Russia Considering Tax Amnesty for Offshore Companies
Russia is considering a tax amnesty for Russian-owned offshore companies as part of a wider effort to encourage the repatriation of capital and discourage the use of offshore companies for tax avoidance, a government spokeswoman told Tax Analysts.
The spokeswoman for Russia's Ministry of Economic Development confirmed July 3 that the government may include a tax amnesty provision in a draft controlled foreign corporation bill "as a vehicle to drive the repatriation of the capital of Russian origin from low-tax jurisdictions."
The spokeswoman declined to provide any specific details, saying it is premature to do so at this stage.
Russia's Ministry of Finance on March 19 published a draft law that would allow the taxation of CFCs controlled by Russian tax residents. The Ministry of Economic Development helped draft the bill, which also addresses corporate tax residence and treaty relief. Two amended versions of the bill have been published, with the most recent revision being posted on the MOF's website on May 27. If the bill is adopted and published in 2014, it may enter into force on January 1, 2015.
According to the spokeswoman, the adoption of CFC rules has become standard international practice, and other countries' experience with those rules has shown that the taxation of CFCs does not lead to a weaker investment climate. However, CFC rules have curbed the corporate use of low-tax jurisdictions to facilitate tax avoidance, she said.
"The common goal is to work together to create new tax rules, which should be transparent and easy to understand," the spokeswoman said. "It is imperative to protect investors, reduce risks, and guarantee property rights, which subsequently increases budget revenues and spurs the country's advancement."
Mark Rovinskiy of Egorov Puginsky Afanasiev & Partners in Moscow said Russia has intended to introduce CFC rules for several years. The draft bill was written after President Vladimir Putin called for measures to repatriate capital from Russian-owned offshore companies during his annual message to the Federal Assembly in December 2013. Putin's speech marked the official start of the country's first "de-offshorization" program, Rovinskiy said.
"This program became a quite significant event for businesses and raised a lot of concerns among the business community and tax practitioners," he said, adding that the rules "should be perfectly balanced in order not to override the initial purpose of their application -- tackling tax avoidance and evasion."
Rovinskiy said it is too early to comment specifically on the possible effect of CFC rules because that would depend on their flexibility. The MOF is redrafting the text following further consultations with the Russian business community, and the bill has not yet been sent to the State Duma (lower house of the parliament).

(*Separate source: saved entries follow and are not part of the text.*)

Calculated properties

According to r2SCAN+rVV10, Ta2NbTe6 (space group #12) has a layer spacing in the crystal of 6.75 Å and a shortest contact between layers of 3.62 Å.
LaKTe4 (P4/nbm, no. 125)
functional: r2SCAN meta-GGA
Debye temperature ΘD from the average sound velocity: 172.9 K

Pb4Zn2Se3Te3 (C2/m), at 4.5 GPa
functional: DFT (PBEsol)
cell volume per atom: 25.2 A^3/atom

V6C3B (R3, no. 146)
functional: PET-OMAD-S (machine-learned potential)
single-crystal elastic constant C44: 156.4 GPa
ν (Hill average): 0.272
polycrystalline longitudinal elastic wave velocity vl: 8.536 km/s
isotropic aggregate VS: 4.777 km/s
Debye temperature ΘD from the average sound velocity: 730.8 K

C10H18 (P21/c, no. 14), at 2 gigapascals
functional: SCC-DFTB+LJ (tight binding)
computed minimum direct band gap: 11.74 eV

FeRh4AgGa2 (P4/mmm)
functional: PBEsol+DMFT
maximum PM-phase persistent d-shell moment: 2.993 μB
largest instantaneous d-electron local moment: 3.127 μB

Mo3Al2C (P4132)
functional: SG4
density of states N(E) averaged over approximately EF ± 0.4 eV: 0.674 states/eV per atom

SnC9Si2 (P-4m2, no. 115), under uniaxial strain of +2.4% in the [110] direction
functional: HSE06 hybrid DFT
remark: doubtful
computed band gap: 0.51 eV

Nb4NaK3O12 (Im-3m, no. 229), -3.6% equibiaxial strain in (111), other strain components zero
functional: r2SCAN meta-GGA
computed minimum direct band gap: 2.114 eV

MnCdSe2 (Cm, no. 8), +1.6% equibiaxial strain in (001), other strain components zero
functional: DFT-LDA
maximum site-projected spin moment: 4.088 μB

AuCaBa6 (I4/mmm, no. 139)
functional: WC
computed band gap: 0.00 eV

MnHfSb (P4/nmm, no. 129)
functional: HSE06 hybrid DFT
remark: doubtful: it includes the strain energy of another functional's geometry
formation energy per atom: 0.19 eV atom⁻¹

TaVSi2As2 (P4mm), +2.4% biaxial strain in the (110) plane
functional: r2SCAN meta-GGA
strain perpendicular to the (110) plane: -0.810 %

IrFePt6 (P-3m1, no. 164)
functional: r2SCAN meta-GGA
cell volume per atom: 15.0 A^3/atom

Ga3Sn5 (Pmmm)
functional: r2SCAN meta-GGA
remark: doubtful
density of states N(E) averaged over approximately EF ± 0.2 eV: 0.424 states/eV per atom

NbNa3O8 (I-42m, no. 121)
functional: MACE-MPA-0 (machine-learned potential)
formation energy per atom: -1.48 eV atom⁻¹

HfSiO4 (hafnium silicate) (I41/amd, no. 141), under uniaxial strain of +0.5% in the [001] direction
functional: AM05
cell volume per atom: 10.7 A^3/atom
measured: unstrained HfSiO4 (I41/amd): volume 10.73 Å³/atom (diffraction)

Simulation summary

* body-centered cubic Ta, at 1.5 GPa: revPBE calculated E$_{gap}$ 0.0 eV [experiment: Ta (Im-3m) at ambient pressure: band gap 0 eV (a metal, no gap)]
* cubic CsBr in #221, on the lattice of CsCl: HSE06@PBE calculated E$_{gap}$ 5.7 eV [experiment: unstrained CsBr (CsCl type, Pm-3m): band gap 7.3 eV (mostly low-temperature values)]
* Ag3Sb in P-3m1: GGA-PBEsol c-axis resistivity due to electron-phonon scattering at room temperature 11.65 micro-ohm cm, electron-phonon mass enhancement parameter λ 0.583, mean free path l$_{e}$ of conduction electrons at room temperature 11.30 nm [experiment: Ag3Sb (phase not stated): resistivity 108 μΩ cm]
* trigonal Al$_{2}$BP$_{3}$ in #156, -2.4% biaxial strain in the (0001) plane: GGA-PBEsol lowest q = 0 optical phonon frequency ν$_{opt}$ (minus sign if imaginary) 84.51 cm-1, isotropic average of the lattice thermal conductivity tensor at room temperature 39.54 W m⁻¹ K⁻¹, κ$_{ph}$(300 K) perpendicular to the c axis 41.73 W m⁻¹ K⁻¹, c-axis lattice thermal conductivity at room temperature 35.17 W m⁻¹ K⁻¹, average lattice thermal conductivity of the isotopically pure crystal at room temperature 39.79 W m⁻¹ K⁻¹
* B2 ScCu in Pm-3m: GGA-PBEsol cell volume per atom 17 Å³ per atom [experiment: volume 17.26 Å³/atom (diffraction)]
* K in Im-3m, +2% uniaxial strain along [110]: MACE-MPA-0 (machine-learned potential) cell volume per atom 75 Å³ per atom [experiment: unstrained K (Im-3m): volume 72.23 Å³/atom (78 K, diffraction)]
* trigonal BeZnS$_{2}$ in #156, +1% uniaxial strain along [0001]: WC cell volume per atom 17 Å³ per atom
* CuPt-ordered InGaP$_{2}$ in #160: GGA-PBEsol calculated E$_{gap}$ 0.7 eV [experiment: band gap 1.8 eV (CuPt-ordered, 298 K, spontaneously ordered sample, approximate value)]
- Pb4CdS3Se2 in R3m, +1.5% biaxial strain in the (11-20) plane: r2SCAN volume per atom 26.8 Å^3/atom
- InSbO2 in R-3m: SevenNet-l3i5 (machine-learned potential) volume per atom 16.4 Å^3/atom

Simulation summary

low-density a-InGaZnO4 model with ρ = 4.75 g·cm⁻³, O atom (bonded to 1 In and 3 Zn; 3.53 Å from the defect) at an O vacancy holding one H (charge +1; as H on metal; the missing O was bonded to 2 In, 1 Ga and 1 Zn; nearest metals Zn at 2.1 Å, Ga at 2.2 Å, In at 2.6 Å, In at 2.7 Å and Ga at 3.3 Å)
functional: HSE06 on r²SCAN geometries
remark: such values missed their lab check; a learned potential made the glass
C_Q(¹⁷O): -1.69 MHz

Simulation summary

Crystal; Space group; Method; C16 [GPa]
La5ZnTe4; I4/m; r2SCAN+rVV10; 21.0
- YW2B6 in P6/mmm: MACE-MPA-0 (machine-learned potential) bulk modulus K 235 GPa
- ZnTlAlS$_4$ in I$\bar{4}$: PET-OMAD-S (machine-learned potential) bulk modulus K 39 GPa
- PbTe3 in P4/mmm: PBEsol bulk modulus K 50 GPa
- MoIn2SbO8 in Cmmm: PBEsol (remark: not the ground state) bulk modulus K 180 GPa
- Ti$_3$VAl$_2$C$_2$ in P3m1: PBEsol bulk modulus K 152 GPa
- BaSrCu$_4$ in Immm: PBEsol bulk modulus K 49 GPa
- AgCd$_2$InS$_4$ in I$\bar{4}$2m: LDA bulk modulus K 66 GPa
- Sc$_2$InY$_3$N$_6$ in P$\bar{3}$m1: PET-OMAD-S+D3(BJ) (machine-learned potential) bulk modulus K 184 GPa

compound	space group	theory	remark	energy relative to the composition-weighted average of Cs2SnI6 and Rb2SnI6 in their Fm-3m forms [meV atom⁻¹]
CsRbSnI6	F-43m	r2SCANh	doubtful: it includes the strain energy of another functional's geometry	0.348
According to GGA-PBEsol, Sc3SnC2 (P63/mmc) has a B0 of 101 GPa.
According to r²SCAN, La2Ir3CuZn4 (P-4m2) has a B0 of 120 GPa.
According to GGA-PBEsol, BaYAlO4 (I4mm) has a B0 of 123 GPa.
At the r²SCAN level, BaLa5S8 (I-4) shows a B0 of 70 GPa.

Task: estimate the HSEsol result for Cd3SnAsPSe2 (Pmm2).
Answer: calculated band gap 0.6 eV

Task: estimate the HSE06 result for Na2Y4SnSe2S6 (C2/m).
Answer: calculated band gap 2.2 eV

crystal; symmetry; functional; ratio of bulk modulus to shear modulus; longitudinal sound velocity [km/s]; transverse speed of sound [km/s]; Debye sound velocity v_D [km/s]; Debye temperature θ_D [K]; theoretical minimum κ_L [W/(m·K)]
TlAlTe₂; No. 140; r2SCAN+rVV10; 1.69; 2.82; 1.62; 1.80; 171; 0.34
Y2Co2Ge2C (C2/m) by r²SCAN (remark: metallic, and in good metals electrons carry most of the heat) => bulk over shear modulus 1.67, longitudinal sound speed 5.61 km/s, transverse sound speed 3.24 km/s, mean sound speed 3.59 km/s, Debye temperature 424 K, minimum lattice thermal conductivity 1.1 W/(m K)
Co5In (Cmmm) by r²SCAN => electrons per atom (filled shells, Co 3d) 7.7, band centre from the Fermi level (filled shells, Co 3d) -3.08 eV, electrons per atom (filled shells, In 5s) 1.3, band centre from the Fermi level (filled shells, In 5s) -7.24 eV, electrons per atom (filled shells, In 5p) 2.9, band centre from the Fermi level (filled shells, In 5p) -4.12 eV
Computed values

Formula	Symmetry	System	Functional	off-diagonal share of the phonon thermal conductivity at 300 K from r2SCAN Boltzmann transport with one atomic species assigned a different mass [%]	r2SCAN BTE 4ph share of heat-carrying phonon scattering at T = 300 K with mass substitution on one element [%]	Mean free path above which phonons carry half of the heat at 300 K (Boltzmann transport equation, r²SCAN, altered mass for one element) [nm]	Lattice thermal conductivity along the a axis at 300 K from the Boltzmann transport equation in r2SCAN with the atomic mass of one element changed [W m⁻¹ K⁻¹]	κL along b at 300 K (r2SCAN, phonon BTE, modified mass for one element) [W m⁻¹ K⁻¹]	Phonon thermal conductivity in the c direction at 300 K from the BTE with r2SCAN force constants and one element assigned a different mass [W m⁻¹ K⁻¹]
PbGe2O6	P-31m	temperature: 300, mass of: Pb, mass: 91.2	Boltzmann equation in r2SCAN, with Pb's mass set to 91.2	1.93	2.3	70.3	22.55	22.55	18.83
Mg2OTe	Pmmn	temperature: 300, mass of: Te, mass: 79.0	Boltzmann equation in r2SCAN, with Te's mass set to 79	7.15	14.0	8.9	5.04	6.45	3.10
Ba2GeP2	P21/c	temperature: 300, mass of: Ge, mass: 300.0	Boltzmann equation in r2SCAN+rVV10, with Ge's mass set to 300	4.79	5.7	47.0	1.71	1.58	1.97
Cu2BeGeTe4	I-4	temperature: 300, mass of: Be, mass: 200.6	Boltzmann equation in r2SCAN+rVV10, with Be's mass set to 200.6	0.74	9.8	161.0	8.65	8.65	7.92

Calculated properties

crystal & space group & functional & hyperbolic spectral bandwidth Δ(ħω) [eV] & mean interband ε″ (800–2500 nm) \\
\hline
Ba$_{3}$Zn$_{3}$In$_{8}$ intermetallic & Immm, orthorhombic & DFT-r2SCAN & 0.00 & 50 \\
Tl2Po5 & C2/m & r2SCAN+rVV10 & 0.63 & 21 \\
Y5AsTe5 & C2/m & r2SCAN+rVV10 & 0.00 & 4.2 \\
BaAu$_{4}$In$_{3}$ intermetallic & P4/mmm, tetragonal & DFT-r2SCAN & 0.00 & 48 \\
Ca3Ni4Cu2 & C2/m & DFT-r2SCAN & 0.00 & 32 \\
CaHfRu$_{6}$B$_{4}$ (calcium hafnium ruthenium boride) & Pmmm, orthorhombic & DFT-r2SCAN & 0.00 & 48 \\
Ag$_{3}$GaAl$_{2}$ intermetallic & P2$_{1}$/m, monoclinic & DFT-r2SCAN & 0.00 & 61 \\
YNi4Ge2 & P42/mnm & DFT-r2SCAN & 0.00 & 44 \\
Nb$_{4}$C$_{2}$AsS & P$\bar{6}$m2, hexagonal & DFT-r2SCAN & 0.00 & 46 \\
Zr5Sb3O & P63/mcm & DFT-r2SCAN & 0.00 & 40 \\
Ca$_{2}$Pt$_{3}$Sb (calcium platinum antimonide) & R$\bar{3}$m, rhombohedral & DFT-r2SCAN & 0.00 & 45 \\
Ca$_{2}$Ag$_{5}$Au$_{4}$ intermetallic & Fmmm, orthorhombic & DFT-r2SCAN & 0.00 & 29 \\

Stepan Guzey of the Moscow office of Lidings said Russia's focus on the use of offshore companies for tax avoidance was apparent as far back as 2010, when the government ordered state-owned companies to restructure so that their foreign subsidiaries would be tax resident in Russia.
He said the original version of the CFC legislation contained some severe restrictions and measures, such as the requirement that Russian tax residents regularly notify tax authorities of their participation in CFCs and in foreign companies registered in jurisdictions on Russia's blacklist, if ownership in the share capital exceeded 1 percent.
Stakeholders also had several other concerns about the original draft law, including the low (10 percent) interest threshold to qualify as a controlling person in a CFC; lack of a clear definition of the term "control"; lack of provisions on the avoidance of double taxation; and excessive sanctions, Rovinskiy said. He said he is optimistic that the government will make further improvements to the draft law, such as raising the interest threshold to 50 percent.
The amnesty provision is expected to "motivate business to bring capital back from offshore without significant adverse effect," Rovinskiy said.
However, while it's clear that the government is serious about cracking down on the use of offshore companies for tax avoidance and evasion, CFC rules -- both in Russia and around the world -- may force only a small number of companies engaging in abusive behavior to emerge from the shadows, Guzey said. "There will be a lot of companies that will use more complicated schemes for the structuring of financial flows or will invent their own," he added.